First of all it should be understood that an object in orbit represents a higher storage of energy in velocity and altitude. At the very least that energy has to be transferred to the object.
But that's not enough, of course, we will end up using much more energy that will be lost in being transferred to the reaction mass that is needed to obtain a reaction force, and also in overcoming air resistance and lost in inefficiency during energy conversions.
Chemical rocket fuel serves two purposes. It provides the energy from a chemical reaction. But it is also provides the reaction mass.
The more energy you have, the less reaction mass you need. And the opposite, more reaction mass needs less energy.
The energy that is transferred to the vehicle is proportional to the reaction force times the duration the force is active. The reaction force obtained from an engine is proportional to the mass of the reaction mass times the velocity by which it is ejected. But the energy that is needed to eject the reaction mass is proportional to the mass times the square of the velocity.
So if you can do with twice the reaction mass you only need one fourth of the energy, if everything else were the same. But that's not the case. More reaction mass means more mass to accelerate, so this is a differential equation.
The scramjet space plane provides two things here. It mainly uses air as reaction mass, it can use lots of reaction mass, and it doesn't need to bring that itself. It only needs to carry the fuel for energy. The idea then is that it would pull up, coast and use the built up kinetic energy of its speed to break out of the atmosphere. The idea is theoretically attractive, because we use air as reaction mass to get out of the atmosphere.
But we end up using lots of energy anyway, because that's a big aeroplane with heat shielding, large tanks and big fuel guzzling engines that we propose to fling out into space.

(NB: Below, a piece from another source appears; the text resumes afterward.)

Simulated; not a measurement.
{"formula": "InTeS", "space_group": "Cmcm", "property": "optical response and colour of a metal", "method": {"name": "r²SCAN+rVV10", "program": "dft", "known_error": "In our tests on 21 metals, its reflectance near 633 nm missed the measured one by 4 percentage points in the median, but by 19 to 28 in copper, TiN and AuAl₂, and in an earlier test by 38 in VN."}, "notes": ["The spectrum is that of independent particles, without local fields or spin–orbit coupling. The free electrons' damping isn't calculated, but taken as 0.1 eV. The transitions between bands are smeared by 0.1 eV, and their lifetimes, which would smooth peaks and dips, are left out.", "A reflectance is a flat surface's at normal incidence, and the colour is that of its mirror reflection in daylight. They and ε are means over polarisations. The film is free-standing and has that mean ε, and the sunlight is AM1.5G. The sphere is far smaller than the wavelength, and a value for a range is a mean over photon energy. The dip is the lowest clear local minimum from 390 to 750 nm, and its place is only rough.", "The lowest plasmon is taken as the first energy at which ε₁ rises through zero with an ε₂ under 2, or under 5 if that zero is sharp. The strongest peak of energy loss can lie far higher. Over 8 eV ε₁ often grazes zero, so the plasmon can be many eV wide, and another zero could have counted. Its energy hasn't been tested against measurement."], "values": {"unscreened_plasma_energy_of_free_electrons_eV": 3.95, "least_unscreened_plasma_energy_over_polarisations_eV": 0.67, "polarisation_of_plasmon_and_onset": "along c", "lowest_plasmon_eV": 15.86, "interband_onset_eV": 0.47, "reflectance_percent": {"450 nm": 37, "550 nm": 36, "633 nm": 31, "650 nm": 30}, "permittivity_at_633_nm": {"ε1": 11, "ε2": 5.0}, "dip_in_reflectance": {"wavelength_nm": 710, "reflectance_percent": 27}, "interband_ε2": {"0.5 eV": 1.5, "0.75 eV": 1.3, "1 eV": 1.8, "1.25 eV": 2.2, "1.5 eV": 2.7, "2 eV": 5.3, "3 eV": 9.5, "5 eV": 9.2}, "colour_CIELAB": {"L*": 66, "a*": -4, "b*": -2, "C*": 5}, "sunlight_absorbed_by_an_opaque_piece_percent": 60, "daylight_through_a_10_nm_film_percent": 42, "width_of_hyperbolic_range_eV": 1.21, "absorption_of_a_small_sphere_in_water_um2_per_um3": {"400 to 700 nm": 9.8, "700 to 1350 nm": 7.3}, "mean_interband_ε2_from_800_to_2500_nm": 1.9}, "structure": {"cell": {"a": 3.977, "b": 14.038, "c": 5.622}, "sites": [["In", "4c", 0, 0.1796, 0.25], ["Te", "4c", 0, 0.522, 0.25], ["S", "4c", 0, 0.7992, 0.25]], "relaxed_in": "r²SCAN+rVV10", "starting_structure": "a calculated one from the Alexandria database"}, "ground_state": {"method": "r²SCAN+rVV10", "program": "dft", "energy_above_hull_meV_per_atom": 84, "magnetic_order": "none"}, "notes_on_the_results": {"notes": ["The free electrons' plasma energy is 3.95 eV (2.3 along a, 0.7 along b and 6.4 along c). The plasmon is given for light polarised along c, where the crystal conducts best. That polarisation's ε₁ first rises through zero at 1.66 eV, but with an ε₂ of 3.9 that is too damped to count as a plasmon. With such a loss a zero counts only if its width is under a fifth of its energy, and this one's width is 0.37 eV. The lowest zero that is sharp, or has little loss, is the plasmon at 15.86 eV.", "Up to 8 eV, the mean ε₂ of the transitions between bands has local peaks of 13 at 3.6 eV and 11 at 5.2 eV. For light polarised along c, the ε₂ of the transitions between bands first reaches 1 at 0.47 eV. A clear window, in which it stays under 1 just above the plasmon, is looked for only where the plasmon lies under 5 eV.", "At 633 nm, by axis, ε is 8.6 + 2.2i along a, 18 + 6.9i along b and 5.3 + 5.9i along c. Depending on the polarisation, it reflects 25% along a, 41% along b and 27% along c, a contrast of 15 points by the unrounded values.", "Between 0.5 and 5 eV, a small sphere of it in water absorbs with its most prominent peak at 1.51 eV, where its cross-section for each volume is 17 μm² per μm³ and ε is −3.6 + 3.5i for the polarisation that absorbs most. By 5 eV that cross-section has risen further, to 36. The sphere's plasmon needs ε₁ near −3.5 and a small ε₂.", "From 0.3 eV, the lowest energy that is looked at, to 1.51 eV the crystal is hyperbolic: ε₁ is negative for one polarisation and positive for another, and in both larger in size than ε₂. The loss matters least at 0.90 eV, where ε is 5.2 + 4.0i along a, 12 + 0.58i along b and −38 + 6.2i along c. Its upper end is set by the negative ε₁, and just beyond it ε is −3.3 + 3.6i along c."]}, "run_times": {"this_property": ["r²SCAN+rVV10 single point with independent-particle optics (6 atoms, 360 k-points, 44 empty bands): 28 min on 4 vCPUs (AMD EPYC)."]}}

I think already X15, but even more White Knight and Spaceship One, hints that all that is great overkill of expensive and complex technology. Instead carry the rocket fuel needed high enough instead. And we don't need to fling the whole aeroplane into space either. An smaller rocket plane will do. The rocket fuel instead represents the energy of the mach 5 speed.
Static air pressure affects the design needed for a reaction engine to be effective. That's why jet engines have variable exhausts. And that's why old space rockets and even the shuttle switched engines progressively as it reaches higher altitudes.
So once we get into space the problem becomes smaller. No longer does friction constantly deplete the energy that we have already built up, and our rocket engine can also be optimized for operation in vacuum. Now we "only" have to reach safe orbital speed and altitude which I believe is at least 400Km.
Earths gravity does not lessen at all significantly. The phenomenon that is experienced is lack of weight, not lack of gravity. Please note that carefully.
Instead, as we increase speed outside the atmosphere, more and more of the gravity is used to curve the trajectory to keep the vehicle in a trajectory following the earth. We need less and less rocket force to compensate our flight direction to counter the "fall" that gravity drags us to. Thus the g's we feel from the rocket represent less and less a compensation for effect of gravity.
Similarly, the energy spent is less and less wasted on compensating gravity.
In that respect, the effect of gravity lessens.
We cannot "feel" the gravity though. What is felt is the accelerating force from the rocket engine.
When finally in orbit, we are constantly "falling" freely, due to the effect of gravity. But since the earths surface curves away from us, we never loose altitude. We are in orbit.
The apparent lack of gravity in space is due to free fall. On the ground, you feel a force from the ground that is stopping your "fall". That's how you "feel" the effect of gravity.
You feel the force that is stopping you from falling. That is the force that is weight.
Once you stop the rocket engine in a space vehicle, you will no longer feel the force from the rocket engine accelerating you. The space vehicle will then be "falling", even if it still moving upwards. It is decelerated and then later accelerated by gravity. There is no force that stops or interferes with this. Thus you cannot feel any force and thus you experience the phenomenon of weightlessness.
The case of being in orbit is identical, only since you're not loosing altitude due to the earths surface curving away from you, you cannot fall down on earth again. But you are falling freely. That is why there is no weight.
The earths magnetic field is not strong enough to carry any vehicle.
Heat shielding is much, much lighter than powered reentry. It's no contest at all. Also heat shielding, since passive, is much more reliable and safer.
Traveling farther away from earth involves building up enough speed to break away from Earth's gravity, and adjusting the energy state that is represented by our position in orbit around the sun. That's one reason why it's difficult and needs large amount of energy, making chemical rockets almost useless.
Remember a vehicle coasting in the solar system is not traveling in a straight line and constant speed! It is in free fall relative to the Sun! So fuel consumption is indeed a concern.
Another is the distances and travel times involved. Again we want higher speeds. Nuclear propulsion with very high exhaust speeds but small amounts of reaction mass (plasma jet) is the solution. A compromise might be solar power driving the engine. But it will be less effective farther from the sun.
The case of getting into orbit is different. Here we need strong forces to quickly break out of the atmosphere and break away from the "loosing altitude" effect of gravity. Large reaction masses are needed for that, so there's no point in not using chemical fuel.